Re: [PATCH bpf-next v2 0/5] execmem_alloc for BPF programs

Song Liu <song@xxxxxxxxxx> · Wed, 16 Nov 2022 17:17:21 -0800

On Wed, Nov 16, 2022 at 3:53 PM Luis Chamberlain <mcgrof@xxxxxxxxxx> wrote:
>
> On Wed, Nov 16, 2022 at 10:47:04PM +0000, Edgecombe, Rick P wrote:
> > On Wed, 2022-11-16 at 14:33 -0800, Luis Chamberlain wrote:
> > > More in lines with what I was hoping for. Can something just do
> > > the parallelization for you in one shot? Can bench alone do it for
> > > you?
> > > Is there no interest to have soemthing which generically showcases
> > > multithreading / hammering a system with tons of eBPF JITs? It may
> > > prove useful.
> > >
> > > And also, it begs the question, what if you had another iTLB generic
> > > benchmark or genearl memory pressure workload running *as* you run
> > > the
> > > above?
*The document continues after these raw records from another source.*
DFT results

Compound	Symmetry	System	Theory	Remark	Computed band gap [eV]	lab value
CsCl-type RuAl	-	+3% [001]/[110] shear strain	HISS	-	0.00	unstrained RuAl (Pm-3m): band gap = 0 eV (metallic, no gap)
B1 CsCl	-	-	HSE06@PBE	-	6.27	CsCl (Pm-3m): band gap = 8.3 eV
vanadium nickel silicide (VNi2Si2)	I4/mmm	-	hybrid DFT (HSE06)	-	0.00	-
HgIn4P4Te	R3m	-	EV93	doubtful: the gap is so narrow that the bands may be crossed or inverted	0.13	-
Hg2GeSiP4	I-4	-	hybrid DFT (HSE06)	-	1.50	-
PtZrSnSe6	P312	-	hybrid DFT (HSE06)	-	1.22	-
Nb-Mo compound NbMo	Pm-3m	-	hybrid DFT (HSE06)	-	0.00	-
yttrium scandium niobium carbide (YScNb3C4)	Cm	biaxially strained by -2.4% in the (001) plane	hybrid DFT (HSE06)	-	0.00	-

I as, as it was my understanding that one of the issues was
> > > the
> > > long term slowdown caused by the directmap fragmentation without
> > > bpf_prog_pack, and so such an application should crawl to its knees
> > > over time, and there should be numbers you could show to prove that
> > > too, before and after.
> >
> > We did have some benchmarks that showed if your direct map was totally
> > fragmented (started from boot at 4k page size) what the regression was:
> >
> >
> > https://lore.kernel.org/linux-mm/213b4567-46ce-f116-9cdf-bbd0c884eb3c@xxxxxxxxxxxxxxx/
>
> Oh yes that is a good example of effort, but I'm suggesting taking for
> instance will-it-scale and run it in tandem with bpg prog pack
> and measure on *both* iTLB differences, before / after, *and* doing
> this again after a period of expected deterioation of the direct
> map fragmentation (say after non-bpf-prog-pack shows high direct
> map fragmetnation).
>
> This is the sort of thing which easily go into a commit log.

To be honest, I don't see experimental results with artificial benchmarks
would help this set. I don't think a real workload would see 10% speed
up from this set (we can see large % improvements in TLB miss rate
though). However, 1% or even 0.5% improvement matters a lot for
large scale workload.

Thanks,
Song